Satellite-derived shallow water depths estimation using remote sensing and artificial intelligence models, a case study: Darbandikhan Lake Upper, Kurdistan Region, Iraq

Bathymetric mapping provides valuable information for the estimation of the depth and volume of enclosed inland water bodies that are useful in the planning and management of water resources. The use of conventional methods for the detection of shallow water depth, specifically in flooded areas, has been challenging. However, advances in remote sensing technology combined with artificial intelligence (AI) offer a reliable method. This study presents a reliable method to estimate water depth, using the Darbandikhan Lake Upper (DLU) as a test site. The novelty of this work lies in using a combination of Quantile Regression Forests (QRF), Random Forest (RF), Support Vector Machine (SVM), and Artificial Neural Networks (ANN) approaches together with the reflectance of Sentinel-2 and the ICESat-2 LiDAR data to estimate the depth of the water in the DLU during the 2019 spring flood. Our results gave the coefficient of determination (R2) and root mean square error (RMSE) between the actual depth obtained from the ICESat-2 and the estimated depth from the applied artificial intelligence models of 0.984, 0.983, 0.868, and 0.809; and 0.545, 0.569, 1.618, and 2.143 for the QRF, RF, SVM, and ANN models, respectively.
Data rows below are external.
{"compound": "CdTi deposited on a-Al2O3", "method": "r²SCAN", "remark": "a learned potential made the glass; this method failed a lab check: effective work function on HfO₂", "effective work function [eV]": 3.71}
{"compound": "Ta3Pt deposited on a-HfO2", "method": "r²SCAN", "remark": "a learned potential made the glass; this method failed a lab check: effective work function on HfO₂", "effective work function [eV]": 3.78}
{"compound": "Mo3Sc deposited on a-HfSiO4", "method": "r²SCAN", "remark": "a learned potential made the glass; this method failed a lab check: effective work function on HfO₂", "effective work function [eV]": 3.80}
{"compound": "AuMg deposited on a-HfO2", "method": "r²SCAN", "remark": "a learned potential made the glass; this method failed a lab check: effective work function on HfO₂", "effective work function [eV]": 3.56}
{"compound": "BeFe deposited on a-SiO2", "method": "r²SCAN", "remark": "a learned potential made the glass", "effective work function [eV]": 3.91, "work function of the parted electrode [eV]": 4.28, "unrelaxed work of separation [J/m²]": 1.02}
{"compound": "Ru3Lu deposited on a-HfSiO4", "method": "r²SCAN", "remark": "a learned potential made the glass; this method failed a lab check: effective work function on HfO₂", "effective work function [eV]": 3.85}
{"compound": "Ba3Al deposited on a-SiO2", "method": "r²SCAN", "remark": "a learned potential made the glass", "effective work function [eV]": 2.79, "work function of the parted electrode [eV]": 2.33}
{"compound": "Ta3Mo deposited on a-ZrO2", "method": "r²SCAN", "remark": "a learned potential made the glass; this method failed a lab check: effective work function on HfO₂", "effective work function [eV]": 4.00}
{"compound": "InTi deposited on a-HfSiO4", "method": "r²SCAN", "remark": "a learned potential made the glass; this method failed a lab check: effective work function on HfO₂", "effective work function [eV]": 4.13}
{"compound": "FeSr deposited on a-Al2O3", "method": "r²SCAN", "remark": "a learned potential made the glass; this method failed a lab check: effective work function on HfO₂", "effective work function [eV]": 3.29}
{"compound": "Ru3Zr deposited on a-ZrO2", "method": "r²SCAN", "remark": "a learned potential made the glass; this method failed a lab check: effective work function on HfO₂", "effective work function [eV]": 4.18}
{"compound": "Fe on amorphous ZrO2", "method": "r²SCAN", "remark": "a learned potential made the glass; this method failed a lab check: effective work function on HfO₂", "effective work function [eV]": 4.28}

This study, which applied the QRF model for the first time to determine the satellite-derived water depths, produced the most accurate result, with the maximum and mean estimated depth of DLU being 19.93 and 6.29 m, respectively. This study shows that the most sensitive bands to estimate the bathymetry are Band 9 (940 nm), Band 3 (560 nm), and Band 5 (705 nm) of the Sentinel-2, while the less sensitive bands are Band 2 (490 nm) and Band 11 (1610 nm). We argue that this technique can be applied to estimate the depth of shallow water bodies using passive satellite imageries in other regions of the world regardless of the full coverage availability of ICESat-2.